• _DIRECTIONS_
In the email thread about where to add modules, what is a module said to be a set of?

Start of TEXT BLOCK

Main reason for 2a is for better dependency management.

For example, App reading from S3 would add dependency on S3 related mvn
sub-project dependency in its pom.xml. That dependency can pull in other
transitive dependencies.

I am not an expert in mvn. But, I think above should be possible if we have
separate pom sub-projects.

I believe this was the idea behind 'break up contrib' activity which Thomas
mentioned in his reply on this thread.

~ Yogi

On 5 March 2016 at 04:10, Pramod Immaneni <[email protected]> wrote:

> 1a and 2b as module is also implemented in a class. Do you have other
> artifacts today along with your module?
>
> On Thu, Mar 3, 2016 at 5:11 AM, Priyanka Gugale <[email protected]>
> wrote:
>
> > Hi,
> >
> > Recently we added Modules feature in Apex platform.  Using this feature
> we
> > are planning to write few modules (module is set of operators connected
> > together to achieve unit of work). We would like to submit them to
> Malhar.
> > My question is what would be the appropriate place to add these modules.
> > Following are the options we are considering:
> >
> > 1. Malhar-library: If module code is not dependent on third part
> libraries,
> > we can put the module in Malhar-library. Under Malhar library we can put
> > them in
> >     a) same package as relevant operators
> >     b) a different package, where package name indicates it's a module.
> >
> > 2. Malhar-contrib: When module depends on third party libraries, we can
> put
> > them in contrib. Now in contrib, do we want to
> >     a) add each module as indipendent project?
> >     b) add module in some packages?
> >
> >
> > I would prefer to got with 1-a and hybird of 2-a and 2-b. i.e. if
> external
> > source versions etc changes frequently we can use 2-a. If external
> library
> > version doesn't change frequently and is commonly used module we can go
> > with 2-b.
> >
> > Please share your opinion.

End of TEXT BLOCK
Start of GIVEN ENTRIES

DFT (PBE) predicts that NiSi2 (nickel disilicide) in #225 has an average DOS within approximately ±0.2 eV of the Fermi level of 0.291 states/eV per atom and an average Fermi velocity of 6.647 10⁵ m/s.

DFT (PBE) predicts that Ti2NiZn in #123 has a formation energy per atom of -0.25 eV/atom.

DFT (PBEsol) predicts that La2CdTiO6 in Fm-3m (remark: doubtful) has an average electron effective mass of 0.78 m₀.

DFT (PBE) predicts that CoAu3 in #221 (remark: not the ground state) has a magnetic moment per atom of 0.43 μB per atom.

WC predicts that Nb3N2O3 in Cmc21 has a formation energy per atom of -2.02 eV/atom.

MACE-MPA-0 (machine-learned potential) gives FeNiS4 in #10 (uniaxial strain ∥ [100]: +0.5%) a strain energy Es of 0.169 meV/atom and a uniaxial stress (tension positive) of 0.800 GPa.

GLLB-SC gives Li2AsPS6 in Cm (+3% biaxial strain in the (100) plane) (remark: doubtful) a direction-averaged hole mass mh (harmonic mean) of 1.194 m₀.

DFT (PBE) predicts that SnCd4S4Se in #119 has a direction-averaged hole mass mh (harmonic mean) of 1.827 m₀.

MACE-MPA-0 (machine-learned potential) predicts that TiSi3C4 in #156 has an elastic constant C44 of 81.43 GPa, a ν (Hill average) of 0.272, an aggregate compressional wave velocity VP of 9.941 km s⁻¹, an aggregate shear-wave velocity VS of 5.564 km s⁻¹ and a Debye characteristic temperature from elastic data of 822.1 K.

DFT (PBE) predicts that InVP2Br2 in #187 has an average DOS within approximately ±0.2 eV of the Fermi level of 0.580 states/eV per atom.

DFT-LDA gives AgF (silver(I) fluoride) in #225 (in the NaF lattice) an average nearest-neighbor distance ⟨dNN⟩ of 2.262 Å and an average distance from the Ag site to its 6 nearest neighbors of 2.262 Å.

GFN1-xTB (tight binding) predicts that δ′-Ti2N in I41/amd (+2% biaxial strain in the (100) plane) has a strain energy Es of 4.332 meV/atom and a mean in-plane stress σ∥ (positive = tensile) of 2.829 GPa.

WC predicts that FeCoNi in #10 (+1.6% axial strain along [001] at fixed cross-section) has an average DOS within approximately ±0.2 eV of the Fermi level of 0.841 states/eV per atom, a spin polarization near the Fermi level of -61.44 % and a largest local spin magnetic moment μ_spin of 2.673 μ_B.

DFT (PBE) predicts that Y4PTe3 in #221 has a V/N of 27.7 Å³ per atom.

PBE+D3(BJ) gives Cu2In2SSe3 in #5 (remark: doubtful: it includes the strain energy of another functional's geometry) a formation energy per atom of -0.41 eV/atom.

HSE06@PBE predicts that zinc-blende InP in F-43m (+2.4% shear strain between [110] and [001]) has a calculated smallest direct gap of 0.992 eV. Experiment gives unstrained InP (cubic (-43m), F-43m) a band gap of 1.35 eV.

DFT (PBEsol) predicts that HfO2 in Pbcn has a static dielectric constant ε0 of 21.8. When HfO2 (phase not stated) is measured, the static permittivity is 25 (gate dielectric).

DFT (PBE) gives RuMoN2 in P-6m2 a density of 9.114 g/cm3, an average nearest-neighbor distance ⟨dNN⟩ of 2.145 Å, an a-axis lattice constant of 2.874 Å, a unit-cell parameter c of 5.734 Å and an average distance from the Ru site to its 6 nearest neighbors of 2.298 Å.

rigid-ion Morse (force field) predicts that ScAlO3 (scandium aluminate) in #160 (uniaxial strain ∥ [11-20]: -1%) has a V/N of 10.3 Å³ per atom. Experimentally, unstrained ScAlO3 (Pnma) has a volume of 9.30 Å³/atom (293 K, diffraction).

PET-OMat-S (machine-learned potential) predicts that L21 NbFe2Al (-1.5% biaxial strain parallel to (001)) has a lowest Γ-point phonon frequency excluding acoustic modes (imaginary reported as negative) of 232.9 cm⁻¹.

DFT-LDA predicts that Pt2Ni6GeSi7 in Pm (-3% biaxial strain in the (001) plane, other dimensions held) has an average DOS within approximately ±0.4 eV of the Fermi level of 0.302 states/eV per atom.

DFT (PBEsol) gives w-aluminum nitride (in the GaN lattice) an elastic constant C33 of 307.9 GPa, an elastic constant C44 of 102.6 GPa, a ν (Hill average) of 0.185, an aggregate compressional wave velocity VP of 9.979 km s⁻¹, an aggregate shear-wave velocity VS of 6.204 km s⁻¹ and a Debye characteristic temperature from elastic data of 905.3 K. Experiment gives unstrained AlN (P63mc) a Poisson's ratio of 0.25 (ceramic, 298 K), a longitudinal speed of sound of 10500 m/s (ceramic), a transverse speed of sound of 6360 m/s and a Debye temperature of 950 K. Experiment gives unstrained AlN (hexagonal, P63mc) a C33 of 395 GPa (single crystal, 298 K). Experiment gives unstrained AlN (wurtzite, P63mc) a C44 of 120 GPa (300 K).

DFT (PBE) predicts that BaSnO2Cl2 in #99 has a calculated bandgap energy of 0.00 eV.

PBE+D3(BJ)+SOC predicts that AgI in Fm-3m has a formation energy per atom of -0.37 eV/atom. Measurements on AgI (phase not stated) find a formation enthalpy of -61.84 kJ/mol (298 K).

End of GIVEN ENTRIES

• _ANSWER TO THIS TASK_
Operators connected together to achieve a unit of work.